Tyler, born to an aristocratic Virginia family, came to national prominence at a time of political upheaval. In the 1820s the nation's only political party, the Democratic-Republicans, split into factions. Though initially a Democrat, his opposition to Andrew Jackson and Martin Van Buren led him to ally with the Whig Party. A native of Virginia, Tyler served as a state legislator, governor, U.S. representative, and U.S. senator before his election to national office in 1840. He was put on the ticket to attract disaffected Southerners.

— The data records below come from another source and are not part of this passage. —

Calculated properties

DFT (r2SCAN) run on Au5Zn2Al2(001) surface in C2/m, monoclinic, 15.5 Å slab finished: work function = 4.50 eV
PET-OMat-S (machine-learned potential) run on Ag2Zn7 in P-31m, trigonal, neutral hydrogen interstitial (H_i), supercell size: 27 atoms, chemical potential limit: Zn-rich finished: defect formation energy = 0.70 eV
SOGGA run on bcc chromium finished: density of states within about 0.4 eV of the Fermi level = 0.778 states/eV per atom
DFT-PBEsol run on V2W, (10-10)-oriented slab, roughly 11 Å in thickness, corresponding to a {211} face of the cubic parent finished: work function = 3.95 eV
DFT (r2SCAN) run on Pt5GaP in P4/mmm, tetragonal, gallium-site silver (AgGa), 1 out of 4 finished: substitution energy = 1.66 eV
hybrid DFT (HSE06) run on Cr2SbTe6 in P-31m, (11-20) surface, 7.0 Å film (remark: not the ground state) finished: theoretical band gap = 0.00 eV
DFT (r2SCAN) run on BiSbTe in Pnma, orthorhombic, neutral bismuth-on-tellurium antisite defect (BiTe), 24 atoms per supercell, pure elements as reference finished: defect formation energy = 0.91 eV
hybrid DFT (HSE06) run on SrRhCoAs2(100) surface in I-4m2, tetragonal, 3.9 Å slab (remark: doubtful: it includes the strain energy of another functional's geometry) finished: surface energy = 0.72 J/m²
DFT (LDA) run on Ba2CdSe3 in Pnma, In substituting for Cd, 1 in 8 (remark: doubtful: it includes the strain energy of another functional's geometry) finished: substitution energy = 0.73 eV
DFT (r2SCAN) run on ZnV2O4 in R3m, rhombohedral, neutral vanadium monovacancy (v_V) (4-fold site), 28 atoms per supercell, pure elements as reference finished: defect formation energy = 3.27 eV
GAM run on Pb5SSe2Te2 in I4mm, (100) surface, 9.3 Å film finished: ionization potential = 4.32 eV
hybrid DFT (HSE06) run on Y2ScZn in P4mm, tetragonal finished: density of states within about 0.4 eV of the Fermi level = 0.899 states/eV per atom
r²SCAN+rVV10 run on Ti6Pb2O in P-3m1, (10-10) surface, 15.4 Å film finished: density of states within about 0.2 eV of the Fermi level = 0.977 states/eV per atom
DFT (r2SCAN) run on Ti4O5 in I4/m, tetragonal, oxygen-site carbon (CO) (5-fold site), dopant: C, 5% finished: lattice constant a = 6.609 Å, lattice constant c = 4.142 Å, mean distance from the doped site to its 5 nearest neighbours = 2.035 Å, change in volume per atom = 0.369 %
SCAN run on Cs2SiH6 in Fm-3m, (110) surface, 11.8 Å film finished: electron affinity = 1.69 eV
r²SCAN+SOC run on TaNb2WC4(11-20) surface in R3m, rhombohedral, 7.8 Å slab finished: density of states within about 0.2 eV of the Fermi level = 0.407 states/eV per atom
DFT-PBEsol run on MgNi5, (010)-oriented slab, t ≈ 11 Å, outermost Ni atoms replaced with Pd finished: density of states within about 0.2 eV of the Fermi level = 1.104 states/eV per atom, spin polarisation near the Fermi level = -51.33 %, largest spin moment on one atom = 0.541 μB
hybrid DFT (HSE06) run on Rh2Pd13(010) surface in P-1, triclinic, 11.6 Å slab finished: net moment = 0.60 μB per atom
DFT (r2SCAN) run on NiPdIr4Si4 in C2/m, monoclinic finished: transverse speed of sound in a polycrystal = 2.025 km/s, elastic Debye temperature = 283.7 K
DFT-PBEsol run on V6GeSb in Pm-3, Si substituting for Ge, 1 in 4 finished: substitution energy = -0.47 eV
optB86b-vdW run on ordered ScTa0.5Nb0.5Ge, (001)-oriented slab, t ≈ 15 Å, outermost Sc atoms replaced with Hf finished: work function = 3.30 eV
DFT (r2SCAN) run on Na4MgSi2Se6 in C2, In substituting for Si, 1 in 4 finished: net spin moment of the cell = 1 μB, largest spin moment on one atom = 0.118 μB
DFT (r2SCAN) run on K2Li3Br5 in C2/m, (010) surface, 4.2 Å film finished: surface energy = 0.20 J/m²
PET-OMat-S (machine-learned potential) run on Ba2HgAsSb in P21/m, monoclinic finished: shear modulus (Hill average) = 12.85 GPa, Young's modulus (Hill average) = 32.93 GPa, Poisson's ratio (Hill average) = 0.282, longitudinal speed of sound in a polycrystal = 2.680 km/s, transverse speed of sound in a polycrystal = 1.478 km/s, elastic Debye temperature = 145.9 K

Calculated properties

Cu2NiSn [P4/nmm]
functional: PBEsol
elastic constant C33: 168.6 GPa
elastic constant C44: 74.79 GPa
ν (Hill average): 0.374
polycrystalline P-wave velocity: 4.645 km/s
S-wave velocity of the polycrystalline material: 2.083 km/s
Debye temperature ΘD from the average sound velocity: 295.3 K

TaPtSi [P-62m]
functional: PBEsol
elastic constant C33: 345.5 GPa
elastic constant C44: 131.4 GPa
ν (Hill average): 0.297
polycrystalline P-wave velocity: 5.136 km/s
S-wave velocity of the polycrystalline material: 2.758 km/s
Debye temperature ΘD from the average sound velocity: 371.9 K
expt.: TaPtSi (Pnma): Debye temperature = 318 K (polycrystal, calorimetric, low-temperature specific heat)

Sr4Au3Sb [I4/mmm]
functional: PBEsol
elastic constant C33: 72.80 GPa
elastic constant C44: 21.80 GPa
ν (Hill average): 0.288
polycrystalline P-wave velocity: 3.040 km/s
S-wave velocity of the polycrystalline material: 1.659 km/s
Debye temperature ΘD from the average sound velocity: 181.5 K

Au4Pd4Ge [I4/mmm]
functional: r²SCAN
elastic constant C33: 161.5 GPa
elastic constant C44: 36.83 GPa
ν (Hill average): 0.406
polycrystalline P-wave velocity: 3.611 km/s
S-wave velocity of the polycrystalline material: 1.438 km/s
Debye temperature ΘD from the average sound velocity: 191.6 K

Mg5RhCu [P4/mmm]
functional: PBEsol
elastic constant C33: 77.35 GPa
elastic constant C44: 35.15 GPa
ν (Hill average): 0.305
polycrystalline P-wave velocity: 5.123 km/s
S-wave velocity of the polycrystalline material: 2.713 km/s
Debye temperature ΘD from the average sound velocity: 339.9 K

Sc4Ni3In [R-3m]
functional: HSE06
elastic constant C33: 168.6 GPa
elastic constant C44: 43.17 GPa
ν (Hill average): 0.331
polycrystalline P-wave velocity: 5.200 km/s
S-wave velocity of the polycrystalline material: 2.612 km/s
Debye temperature ΘD from the average sound velocity: 336.7 K

BaPbO2 [P4/mmm], lattice parameters set to BaCaO2 values
functional: LDA
elastic constant C33: 258.8 GPa
elastic constant C44: 29.91 GPa
ν (Hill average): 0.347
polycrystalline P-wave velocity: 4.633 km/s
S-wave velocity of the polycrystalline material: 2.244 km/s
Debye temperature ΘD from the average sound velocity: 291.6 K

TlRbLa2O4 [P-6m2], lattice parameters set to CsRbLa2O4 values
functional: r²SCAN
elastic constant C33: 86.87 GPa
elastic constant C44: 9.28 GPa
ν (Hill average): 0.338
polycrystalline P-wave velocity: 3.697 km/s
S-wave velocity of the polycrystalline material: 1.831 km/s
Debye temperature ΘD from the average sound velocity: 223.8 K

ScSiS3 [P-31m]
functional: HSE06+D3
elastic constant C33: 21.13 GPa
elastic constant C44: 3.18 GPa
ν (Hill average): 0.256

YGeTaO6 [P-31c], lattice parameters set to YTiTaO6 values
functional: PBEsol
elastic constant C33: 180.3 GPa
elastic constant C44: 75.60 GPa
ν (Hill average): 0.292
polycrystalline P-wave velocity: 6.173 km/s
S-wave velocity of the polycrystalline material: 3.343 km/s
Debye temperature ΘD from the average sound velocity: 481.0 K

Zr6RuGa2 [P-62m]
functional: HSE06
elastic constant C33: 185.7 GPa
elastic constant C44: 61.86 GPa
ν (Hill average): 0.291
polycrystalline P-wave velocity: 5.163 km/s
S-wave velocity of the polycrystalline material: 2.802 km/s
Debye temperature ΘD from the average sound velocity: 341.6 K

Li3NbO8 [I-42m]
functional: HSE06
elastic constant C33: 66.56 GPa
elastic constant C44: 17.34 GPa
ν (Hill average): 0.264
polycrystalline P-wave velocity: 5.492 km/s
S-wave velocity of the polycrystalline material: 3.109 km/s
Debye temperature ΘD from the average sound velocity: 467.0 K

HfZrAl [P6_3/mmc]
functional: vdW-DF
elastic constant C33: 181.3 GPa
elastic constant C44: 57.04 GPa
ν (Hill average): 0.284
polycrystalline P-wave velocity: 4.729 km/s
S-wave velocity of the polycrystalline material: 2.599 km/s
Debye temperature ΘD from the average sound velocity: 313.2 K

La3Mg4Y [P4/mmm], on the lattice of Sr3Mg4Y
functional: PBEsol
elastic constant C33: 32.28 GPa
elastic constant C44: 29.59 GPa
ν (Hill average): 0.213

V2CO [P6_3/mmc]
functional: PBEsol
elastic constant C33: 455.0 GPa
elastic constant C44: 95.06 GPa
ν (Hill average): 0.314
polycrystalline P-wave velocity: 8.429 km/s
S-wave velocity of the polycrystalline material: 4.389 km/s
Debye temperature ΘD from the average sound velocity: 703.8 K

Zr4TaC5 [I4/m]
functional: PBEsol
elastic constant C33: 548.9 GPa
elastic constant C44: 172.3 GPa
ν (Hill average): 0.204
polycrystalline P-wave velocity: 7.906 km/s
S-wave velocity of the polycrystalline material: 4.821 km/s
Debye temperature ΘD from the average sound velocity: 686.6 K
Simulation summary

Q: What does DFT-LDA give for the (001) surface of CoAl (P213) (6.8 Å film) (remark: doubtful: it includes the strain energy of another functional's geometry)?
A: The surface energy is 2.46 J/m².

Q: What does r²SCAN give for the (110) surface plane of AuNb3 (P4/mmm) (film thickness 11.9 Å)?
A: The surface energy is 2.00 J/m².

Task: estimate the r²SCAN result for the (101) surface plane of Cu7Ag3 (P4/mmm) (film thickness 5.6 Å).
Answer: surface energy 1.49 J/m²

Q: What does N12 give for the (110) surface of Pt2ZnSi2 (C2/m) (4.1 Å film) (remark: doubtful: it includes the strain energy of another functional's geometry)?
A: The surface energy is 1.47 J/m².

Q: What does GGA-PBEsol give for the (110) surface plane of Al2Pd (Fm-3m) (film thickness 18.7 Å)?
A: The surface energy is 1.43 J/m².

Q: What does MACE-MPA-0 (machine-learned potential) give for the (10-11) surface of Ag7In6 (R-3m) (4.8 Å film)?
A: The surface energy is 0.54 J/m².

Q: What does GGA-PBEsol give for the (100) surface of CrRh8 (I4/mmm) (8.0 Å film)?
A: The surface energy is 2.88 J/m².

Task: estimate the PET-OMat-S (machine-learned potential) result for the (010) surface plane of In5Cl3I2 (C2/m) (film thickness 7.2 Å) (remark: doubtful: the cell's symmetry or starting geometry may have kept it from a lower structure).
Answer: surface energy 0.12 J/m²

Task: estimate the SevenNet-0 (machine-learned potential) result for the (001) surface plane of Al2IrLa (Cmcm) (film thickness 3.7 Å).
Answer: surface energy 1.24 J/m²

Task: estimate the HSEsol result for the (100) surface of Pd2Au8Al (C2/m) (20.7 Å film) (remark: doubtful: it includes the strain energy of another functional's geometry).
Answer: surface energy 1.45 J/m²

Q: What does optB88-vdW give for the (110) surface plane of RuTaTi4 (C2/m) (film thickness 11.6 Å) (remark: doubtful: it includes the strain energy of another functional's geometry)?
A: The surface energy is 2.40 J/m².

Q: What does HSE give for the (11-20) surface plane of Al4GaAg2 (R-3m) (film thickness 4.5 Å) (remark: doubtful: it includes the strain energy of another functional's geometry)?
A: The surface energy is 0.87 J/m².

Task: estimate the HSE result for the (110) surface plane of Al5NiPt2Ru2 (P4/mmm) (film thickness 6.4 Å) (remark: doubtful: it includes the strain energy of another functional's geometry).
Answer: surface energy 1.82 J/m²

Task: estimate the GGA-PBEsol result for the (11-20) surface plane of GeSi8C (R3m) (film thickness 5.6 Å).
Answer: surface energy 1.05 J/m²

Task: estimate the GGA-PBEsol result for the (0001) surface of NbMo6 (R-3m) (12.7 Å film).
Answer: surface energy 3.57 J/m²

Q: What does PET-OMAD-S (machine-learned potential) give for the (11-20) surface plane of Ti2CAs (R-3m) (film thickness 7.9 Å)?
A: The surface energy is 2.22 J/m².

Task: estimate the EAM (force field) result for the (010) surface plane of Ag5Au7 (C2/m) (film thickness 8.6 Å).
Answer: surface energy 1.23 J/m²

Q: What does HSE give for the (010) surface plane of Sc4BBr3Cl2 (C2/m) (film thickness 5.4 Å) (remark: doubtful: it includes the strain energy of another functional's geometry)?
A: The surface energy is 0.91 J/m².

Q: What does BEEF-vdW give for the (110) surface plane of MoWNb2 (P4/mmm) (film thickness 6.8 Å) (remark: doubtful: it includes the strain energy of another functional's geometry)?
A: The surface energy is 2.87 J/m².

Q: What does GGA-PBEsol give for the (100) surface plane of SnAg2Te3 (Cmc2_1) (film thickness 13.5 Å)?
A: The surface energy is 0.19 J/m².

Task: estimate the r2SCAN+D3(BJ) result for the (100) surface of Ti2Ag (I4/mmm) (4.4 Å film).
Answer: surface energy 2.33 J/m²

Q: What does GGA-PBEsol give for the (100) surface plane of Al3Ga7 (C2/m) (film thickness 14.8 Å)?
A: The surface energy is 0.81 J/m².

Q: What does HSE give for the (010) surface plane of TiY5N6 (C2/m) (film thickness 5.0 Å) (remark: doubtful: it includes the strain energy of another functional's geometry)?
A: The surface energy is 2.39 J/m².

Q: What does HSE12 give for the (11-20) surface of Cd3HgS2Se2 (R3m) (4.2 Å film) (remark: doubtful: it includes the strain energy of another functional's geometry)?
A: The surface energy is 0.25 J/m².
Calculated properties

Si: silicon with 3 B and 1 Ga added, and 3 Si removed, in charge state −1, structure ed2cf4 | r2SCAN meta-GGA | energy difference ΔE with respect to the starting configuration: -1.07 eV
CdInBr3 in Pnma | HSE06 hybrid DFT | magnetic moment: 0.00 μB/atom
Mg7O6(OH)2 in P-3m1, no. 164 | r2SCAN meta-GGA | cell volume per atom: 8.8 Å³ per atom
SnS (dopant: Na, doping density: 10^20.2/cm³, growth: 600 °C at anion share 0.7) | HSE (33% exact exchange) | E_A − E_V: 0.00140 eV
barium strontium silver silicide (BaSrAgSi) in Pmmn, no. 59 | DFT (PBE) | cell volume per atom: 32.9 Å³ per atom
Ga2Se2S in Cc, no. 9 | r2SCAN+rVV10 | density: 4.60 g/cc | energy relative to competing phases: 3 meV atom⁻¹ | cohesive energy per atom: 3.63 eV per atom
Ba2Pd2Al intermetallic in Fdd2, no. 43, (1 1 1) face, alternate slab termination | r2SCAN meta-GGA | specific surface energy: 0.61 J m⁻²
strontium calcium mercury oxide (SrCaHg2O4) in R-3m, no. 166 | r2SCAN meta-GGA | density: 6.58 g/cc | energy relative to competing phases: 14 meV atom⁻¹ | cohesive energy per atom: 3.89 eV per atom
ZnInGaO4 (indium gallium zinc oxide) in R3m, no. 160 | r2SCAN meta-GGA | magnetic moment: 0.00 μB/atom
ErFe2Si2 in I4/mmm | r2SCAN meta-GGA (remark: 4f moments left out) | maximum on-site magnetic moment: 2.57 μB | magnetization: 0.76 T | Fermi-level spin polarization magnitude: 12 % | energetic preference for ferromagnetism over the lowest-lying alternative ordering: 42 meV per magnetic atom
calcium lead mercury chloride (CaPbHg3Cl12) in C2, no. 5 | HSE06+D3 | E_f: -1.10 eV per atom
magnesium beryllium nitride (MgBe2N2) in P-3m1, no. 164 | HSE06 hybrid DFT | calculated E_g (direct): 6.60 eV
NbRh3B in Pm-3m | r2SCAN meta-GGA (remark: the magnetic order is undecided) | maximum on-site magnetic moment: 0.75 μB | magnetization: 0.17 T | Fermi-level spin polarization magnitude: 92 % | energetic preference for ferromagnetism over the lowest-lying alternative ordering: 0.0 meV per magnetic atom
BaGe2Cl6 in C2/m, (001) surface | HSE06, with the vacuum from r2SCAN+rVV10 | HSE06 ionization potential: 6.63 eV | HSE06 electron affinity of the most stable surface: 3.18 eV
AuIn2 (C1) with the In-richness parameter set to 0.2 | DFT (PBE) | work-function variation: 142 meV | mean value of the surface stress: 0.604 N/m
PbSiO3 (lead metasilicate) in Pnma, no. 62, aluminum at the silicon position | r2SCAN, against HSE06's band edges | donor ionization energy: 4.55 eV | acceptor level position above E_v: 1.27 eV | distance of the deepest charge transition level from the closer band edge: 1.27 eV
BaAl4 intermetallic in I4/mmm, no. 139, (1 1 0) face | r2SCAN meta-GGA | WF: 3.46 eV
B1 scandium antimonide | DFT (PBE) | density: 5.43 g/cc | energy relative to competing phases: -168 meV atom⁻¹ | cohesive energy per atom: 4.35 eV per atom | total DOS at the Fermi energy: 0.18 per eV per atom [lab value: cohesive energy 774 kJ/mol (heats of formation)]
orthorhombic LaScO3 in Pnma | r2SCAN+rVV10 | magnetic moment: 0.00 μB/atom
thorium nickel copper phosphide (Th2Ni4Cu4P) in Amm2, no. 38 | r2SCAN meta-GGA | density: 10.01 g/cc | energy relative to competing phases: 75 meV atom⁻¹ | cohesive energy per atom: 4.94 eV per atom | total DOS at the Fermi energy: 0.60 per eV per atom
HfO2: monoclinic HfO2 with 2 Al and 2 H added, and 2 Hf and 1 O removed, in charge state +2, structure 42f2a7 | Our DFT code (PBEsol) | energy difference ΔE with respect to the starting configuration: 0.07 eV
thallium niobium sulfide (TlNb6S8) in P-3, no. 147 | r2SCAN meta-GGA | density: 6.11 g/cc | energy relative to competing phases: -5 meV atom⁻¹ | cohesive energy per atom: 5.51 eV per atom | total DOS at the Fermi energy: 0.20 per eV per atom
rubidium yttrium telluride (RbYTe2) in P63/mmc, no. 194 | r2SCAN+rVV10 | density: 4.83 g/cc | energy relative to competing phases: -138 meV atom⁻¹ | cohesive energy per atom: 4.19 eV per atom
GaAs (dopant: Be, doping density: 10^19.62/cm³, growth: 725 °C at anion share 0.6) | VASP (PBEsol with hybrid band edges) | log₁₀(p/cm⁻³): 19.62 | compensating charge density (log10 of the value in cm⁻³): 17.04 | solute supersaturation Δμ: -0.151 eV
(5 1 0) TlPb2Cl2F5 surface in C2/m, no. 12 | r2SCAN+rVV10 (remark: perhaps lowered by a distortion) | specific surface energy: 0.11 J m⁻²
cobalt arsenide (Co3As) in Pm-3m, no. 221, (1 1 1) face, spin polarization neglected | DFT (PBE) | specific surface energy: 1.72 J m⁻²
In2O3: In2O3 with 3 O removed, in charge state +2, structure 2f0869 | Our DFT code (PBEsol) | energy difference ΔE with respect to the starting configuration: -0.07 eV
Cs4Pt8Cd3Zn in P2/m | DFT (PBE) | E_f: -0.23 eV per atom
EuZnAsF in P4/nmm | r2SCAN meta-GGA | cell volume per atom: 18.6 Å³ per atom
2H-YCuO2 in P63/mmc, no. 194 | r2SCAN+rVV10 | cell volume per atom: 15.2 Å³ per atom
TiHg in P4/nmm | r2SCAN+rVV10 | magnetic moment: 0.00 μB/atom
rubidium hafnium oxide (Rb4HfO4) in P-421c, no. 114 | r2SCAN meta-GGA | cell volume per atom: 22.2 Å³ per atom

Harrison's death made Tyler the first vice president to succeed to the presidency without being elected to the office. To forestall a constitutional crisis, Tyler immediately moved into the White House, took the oath of office, and assumed full presidential powers, a precedent that would govern future successions and eventually become codified in the Twenty-fifth Amendment. A strict constructionist, Tyler found much of the Whig platform unconstitutional, and vetoed several of his party's bills. Believing that the president should set policy instead of deferring to Congress, he attempted to bypass the Whig establishment, most notably Kentucky Senator Henry Clay. Most of Tyler's Cabinet resigned soon into his term, and the Whigs, dubbing him His Accidency, expelled him from the party. Although he faced a stalemate on domestic policy, he had several foreign-policy achievements, including the Webster-Ashburton Treaty with Britain and the Treaty of Wanghia with Qing China.
President Tyler dedicated his last two years in office to the annexation of Texas. He initially sought election to a full term, but had lost the support of both Whigs and Democrats, and he withdrew. In the last days of his term, Congress passed the resolution authorizing the Texas annexation, which was carried out by Tyler's successor, James K. Polk. When the American Civil War began in 1861, Tyler sided with the Confederate government, and won election to the Confederate House of Representatives shortly before his death. Although some have praised Tyler's political resolve, his presidency is generally held in low esteem by historians; today he is considered an obscure president, with little presence in the American cultural memory.